Each line of the records is to be copied verbatim.

DATASET RECORDS -

-=-=-

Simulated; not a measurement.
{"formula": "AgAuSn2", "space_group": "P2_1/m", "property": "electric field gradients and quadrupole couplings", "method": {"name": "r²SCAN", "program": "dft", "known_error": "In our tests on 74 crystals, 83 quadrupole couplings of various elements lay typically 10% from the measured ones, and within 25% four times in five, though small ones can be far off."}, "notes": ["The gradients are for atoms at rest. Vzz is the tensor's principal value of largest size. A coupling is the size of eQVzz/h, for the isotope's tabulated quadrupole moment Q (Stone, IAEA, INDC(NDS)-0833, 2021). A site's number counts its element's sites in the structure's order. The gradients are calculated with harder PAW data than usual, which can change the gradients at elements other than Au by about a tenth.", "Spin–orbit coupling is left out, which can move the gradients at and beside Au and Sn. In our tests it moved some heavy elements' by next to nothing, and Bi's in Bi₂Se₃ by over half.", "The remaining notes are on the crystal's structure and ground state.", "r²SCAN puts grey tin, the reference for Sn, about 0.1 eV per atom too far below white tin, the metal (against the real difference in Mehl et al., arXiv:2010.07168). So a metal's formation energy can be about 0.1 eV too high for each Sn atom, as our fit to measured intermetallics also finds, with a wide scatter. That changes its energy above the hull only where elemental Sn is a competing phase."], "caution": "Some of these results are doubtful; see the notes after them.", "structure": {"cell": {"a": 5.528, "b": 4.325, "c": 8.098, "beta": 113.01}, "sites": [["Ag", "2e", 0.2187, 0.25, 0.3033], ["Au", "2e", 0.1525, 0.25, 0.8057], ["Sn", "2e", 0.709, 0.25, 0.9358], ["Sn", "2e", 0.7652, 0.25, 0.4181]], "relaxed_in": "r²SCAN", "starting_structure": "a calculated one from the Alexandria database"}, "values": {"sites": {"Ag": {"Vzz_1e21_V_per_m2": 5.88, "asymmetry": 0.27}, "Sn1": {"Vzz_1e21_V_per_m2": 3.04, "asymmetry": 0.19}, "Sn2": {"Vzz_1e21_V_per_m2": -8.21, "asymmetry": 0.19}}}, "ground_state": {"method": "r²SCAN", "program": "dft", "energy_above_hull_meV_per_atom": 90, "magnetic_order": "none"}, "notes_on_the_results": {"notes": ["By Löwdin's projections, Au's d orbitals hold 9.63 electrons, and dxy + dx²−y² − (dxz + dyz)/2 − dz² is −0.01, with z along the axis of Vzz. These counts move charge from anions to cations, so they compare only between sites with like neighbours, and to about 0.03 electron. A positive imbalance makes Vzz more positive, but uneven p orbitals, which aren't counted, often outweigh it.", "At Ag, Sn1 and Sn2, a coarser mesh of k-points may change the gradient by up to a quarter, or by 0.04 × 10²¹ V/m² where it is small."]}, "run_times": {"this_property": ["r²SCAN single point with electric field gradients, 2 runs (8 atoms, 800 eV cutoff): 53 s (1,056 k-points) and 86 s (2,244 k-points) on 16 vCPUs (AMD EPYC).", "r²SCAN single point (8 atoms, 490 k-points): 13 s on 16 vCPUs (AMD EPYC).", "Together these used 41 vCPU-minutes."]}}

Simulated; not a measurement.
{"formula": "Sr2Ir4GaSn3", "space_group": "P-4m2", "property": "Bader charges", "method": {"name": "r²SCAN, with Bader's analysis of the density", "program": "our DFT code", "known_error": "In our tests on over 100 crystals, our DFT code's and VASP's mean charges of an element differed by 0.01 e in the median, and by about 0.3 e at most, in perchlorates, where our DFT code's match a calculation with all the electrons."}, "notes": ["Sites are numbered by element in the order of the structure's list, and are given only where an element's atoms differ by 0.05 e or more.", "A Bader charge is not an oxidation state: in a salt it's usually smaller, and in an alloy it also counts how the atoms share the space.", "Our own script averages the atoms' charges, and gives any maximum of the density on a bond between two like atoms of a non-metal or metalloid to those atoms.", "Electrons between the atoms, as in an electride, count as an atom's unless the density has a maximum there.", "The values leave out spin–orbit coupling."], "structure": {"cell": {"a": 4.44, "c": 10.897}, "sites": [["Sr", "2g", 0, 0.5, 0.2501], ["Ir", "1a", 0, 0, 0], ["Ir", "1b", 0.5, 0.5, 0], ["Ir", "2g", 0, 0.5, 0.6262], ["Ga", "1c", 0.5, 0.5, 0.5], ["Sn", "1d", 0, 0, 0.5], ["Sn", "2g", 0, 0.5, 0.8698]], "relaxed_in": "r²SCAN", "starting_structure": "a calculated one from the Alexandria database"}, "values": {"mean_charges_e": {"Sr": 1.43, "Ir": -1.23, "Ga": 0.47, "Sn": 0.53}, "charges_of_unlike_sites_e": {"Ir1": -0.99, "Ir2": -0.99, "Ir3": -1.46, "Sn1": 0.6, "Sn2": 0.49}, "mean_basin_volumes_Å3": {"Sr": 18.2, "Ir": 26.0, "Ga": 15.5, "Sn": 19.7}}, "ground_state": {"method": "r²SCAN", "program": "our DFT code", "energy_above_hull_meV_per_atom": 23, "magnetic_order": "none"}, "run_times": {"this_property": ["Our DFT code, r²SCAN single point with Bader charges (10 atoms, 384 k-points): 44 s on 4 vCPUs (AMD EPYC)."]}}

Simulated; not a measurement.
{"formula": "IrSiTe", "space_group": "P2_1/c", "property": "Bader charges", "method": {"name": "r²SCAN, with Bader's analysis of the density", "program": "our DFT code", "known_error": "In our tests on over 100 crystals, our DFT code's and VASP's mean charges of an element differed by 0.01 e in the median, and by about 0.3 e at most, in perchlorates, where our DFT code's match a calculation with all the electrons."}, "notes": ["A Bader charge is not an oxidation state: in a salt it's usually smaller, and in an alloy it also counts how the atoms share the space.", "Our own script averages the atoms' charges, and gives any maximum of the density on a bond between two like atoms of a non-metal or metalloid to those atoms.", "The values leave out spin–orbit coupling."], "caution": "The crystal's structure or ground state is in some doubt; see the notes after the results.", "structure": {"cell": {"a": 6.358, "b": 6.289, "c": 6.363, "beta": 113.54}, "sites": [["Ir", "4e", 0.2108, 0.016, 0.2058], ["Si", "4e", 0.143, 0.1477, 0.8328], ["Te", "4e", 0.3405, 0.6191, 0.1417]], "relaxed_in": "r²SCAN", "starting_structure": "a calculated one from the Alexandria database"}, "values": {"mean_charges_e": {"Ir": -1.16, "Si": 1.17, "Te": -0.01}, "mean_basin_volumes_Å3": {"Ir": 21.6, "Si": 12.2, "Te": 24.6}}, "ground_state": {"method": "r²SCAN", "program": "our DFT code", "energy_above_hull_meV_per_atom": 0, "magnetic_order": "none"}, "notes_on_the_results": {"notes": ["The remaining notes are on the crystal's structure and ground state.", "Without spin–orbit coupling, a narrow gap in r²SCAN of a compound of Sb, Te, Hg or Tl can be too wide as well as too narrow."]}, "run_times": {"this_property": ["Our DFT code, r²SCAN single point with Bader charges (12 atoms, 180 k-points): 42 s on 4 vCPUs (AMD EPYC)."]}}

-=-=-

EXERCISE OUTPUT -
Simulated; not a measurement.
{"formula": "AgAuSn2", "space_group": "P2_1/m", "property": "electric field gradients and quadrupole couplings", "method": {"name": "r²SCAN", "program": "dft", "known_error": "In our tests on 74 crystals, 83 quadrupole couplings of various elements lay typically 10% from the measured ones, and within 25% four times in five, though small ones can be far off."}, "notes": ["The gradients are for atoms at rest. Vzz is the tensor's principal value of largest size. A coupling is the size of eQVzz/h, for the isotope's tabulated quadrupole moment Q (Stone, IAEA, INDC(NDS)-0833, 2021). A site's number counts its element's sites in the structure's order. The gradients are calculated with harder PAW data than usual, which can change the gradients at elements other than Au by about a tenth.", "Spin–orbit coupling is left out, which can move the gradients at and beside Au and Sn. In our tests it moved some heavy elements' by next to nothing, and Bi's in Bi₂Se₃ by over half.", "The remaining notes are on the crystal's structure and ground state.", "r²SCAN puts grey tin, the reference for Sn, about 0.1 eV per atom too far below white tin, the metal (against the real difference in Mehl et al., arXiv:2010.07168). So a metal's formation energy can be about 0.1 eV too high for each Sn atom, as our fit to measured intermetallics also finds, with a wide scatter. That changes its energy above the hull only where elemental Sn is a competing phase."], "caution": "Some of these results are doubtful; see the notes after them.", "structure": {"cell": {"a": 5.528, "b": 4.325, "c": 8.098, "beta": 113.01}, "sites": [["Ag", "2e", 0.2187, 0.25, 0.3033], ["Au", "2e", 0.1525, 0.25, 0.8057], ["Sn", "2e", 0.709, 0.25, 0.9358], ["Sn", "2e", 0.7652, 0.25, 0.4181]], "relaxed_in": "r²SCAN", "starting_structure": "a calculated one from the Alexandria database"}, "values": {"sites": {"Ag": {"Vzz_1e21_V_per_m2": 5.88, "asymmetry": 0.27}, "Sn1": {"Vzz_1e21_V_per_m2": 3.04, "asymmetry": 0.19}, "Sn2": {"Vzz_1e21_V_per_m2": -8.21, "asymmetry": 0.19}}}, "ground_state": {"method": "r²SCAN", "program": "dft", "energy_above_hull_meV_per_atom": 90, "magnetic_order": "none"}, "notes_on_the_results": {"notes": ["By Löwdin's projections, Au's d orbitals hold 9.63 electrons, and dxy + dx²−y² − (dxz + dyz)/2 − dz² is −0.01, with z along the axis of Vzz. These counts move charge from anions to cations, so they compare only between sites with like neighbours, and to about 0.03 electron. A positive imbalance makes Vzz more positive, but uneven p orbitals, which aren't counted, often outweigh it.", "At Ag, Sn1 and Sn2, a coarser mesh of k-points may change the gradient by up to a quarter, or by 0.04 × 10²¹ V/m² where it is small."]}, "run_times": {"this_property": ["r²SCAN single point with electric field gradients, 2 runs (8 atoms, 800 eV cutoff): 53 s (1,056 k-points) and 86 s (2,244 k-points) on 16 vCPUs (AMD EPYC).", "r²SCAN single point (8 atoms, 490 k-points): 13 s on 16 vCPUs (AMD EPYC).", "Together these used 41 vCPU-minutes."]}}

Simulated; not a measurement.
{"formula": "Sr2Ir4GaSn3", "space_group": "P-4m2", "property": "Bader charges", "method": {"name": "r²SCAN, with Bader's analysis of the density", "program": "our DFT code", "known_error": "In our tests on over 100 crystals, our DFT code's and VASP's mean charges of an element differed by 0.01 e in the median, and by about 0.3 e at most, in perchlorates, where our DFT code's match a calculation with all the electrons."}, "notes": ["Sites are numbered by element in the order of the structure's list, and are given only where an element's atoms differ by 0.05 e or more.", "A Bader charge is not an oxidation state: in a salt it's usually smaller, and in an alloy it also counts how the atoms share the space.", "Our own script averages the atoms' charges, and gives any maximum of the density on a bond between two like atoms of a non-metal or metalloid to those atoms.", "Electrons between the atoms, as in an electride, count as an atom's unless the density has a maximum there.", "The values leave out spin–orbit coupling."], "structure": {"cell": {"a": 4.44, "c": 10.897}, "sites": [["Sr", "2g", 0, 0.5, 0.2501], ["Ir", "1a", 0, 0, 0], ["Ir", "1b", 0.5, 0.5, 0], ["Ir", "2g", 0, 0.5, 0.6262], ["Ga", "1c", 0.5, 0.5, 0.5], ["Sn", "1d", 0, 0, 0.5], ["Sn", "2g", 0, 0.5, 0.8698]], "relaxed_in": "r²SCAN", "starting_structure": "a calculated one from the Alexandria database"}, "values": {"mean_charges_e": {"Sr": 1.43, "Ir": -1.23, "Ga": 0.47, "Sn": 0.53}, "charges_of_unlike_sites_e": {"Ir1": -0.99, "Ir2": -0.99, "Ir3": -1.46, "Sn1": 0.6, "Sn2": 0.49}, "mean_basin_volumes_Å3": {"Sr": 18.2, "Ir": 26.0, "Ga": 15.5, "Sn": 19.7}}, "ground_state": {"method": "r²SCAN", "program": "our DFT code", "energy_above_hull_meV_per_atom": 23, "magnetic_order": "none"}, "run_times": {"this_property": ["Our DFT code, r²SCAN single point with Bader charges (10 atoms, 384 k-points): 44 s on 4 vCPUs (AMD EPYC)."]}}

Simulated; not a measurement.
{"formula": "IrSiTe", "space_group": "P2_1/c", "property": "Bader charges", "method": {"name": "r²SCAN, with Bader's analysis of the density", "program": "our DFT code", "known_error": "In our tests on over 100 crystals, our DFT code's and VASP's mean charges of an element differed by 0.01 e in the median, and by about 0.3 e at most, in perchlorates, where our DFT code's match a calculation with all the electrons."}, "notes": ["A Bader charge is not an oxidation state: in a salt it's usually smaller, and in an alloy it also counts how the atoms share the space.", "Our own script averages the atoms' charges, and gives any maximum of the density on a bond between two like atoms of a non-metal or metalloid to those atoms.", "The values leave out spin–orbit coupling."], "caution": "The crystal's structure or ground state is in some doubt; see the notes after the results.", "structure": {"cell": {"a": 6.358, "b": 6.289, "c": 6.363, "beta": 113.54}, "sites": [["Ir", "4e", 0.2108, 0.016, 0.2058], ["Si", "4e", 0.143, 0.1477, 0.8328], ["Te", "4e", 0.3405, 0.6191, 0.1417]], "relaxed_in": "r²SCAN", "starting_structure": "a calculated one from the Alexandria database"}, "values": {"mean_charges_e": {"Ir": -1.16, "Si": 1.17, "Te": -0.01}, "mean_basin_volumes_Å3": {"Ir": 21.6, "Si": 12.2, "Te": 24.6}}, "ground_state": {"method": "r²SCAN", "program": "our DFT code", "energy_above_hull_meV_per_atom": 0, "magnetic_order": "none"}, "notes_on_the_results": {"notes": ["The remaining notes are on the crystal's structure and ground state.", "Without spin–orbit coupling, a narrow gap in r²SCAN of a compound of Sb, Te, Hg or Tl can be too wide as well as too narrow."]}, "run_times": {"this_property": ["Our DFT code, r²SCAN single point with Bader charges (12 atoms, 180 k-points): 42 s on 4 vCPUs (AMD EPYC)."]}}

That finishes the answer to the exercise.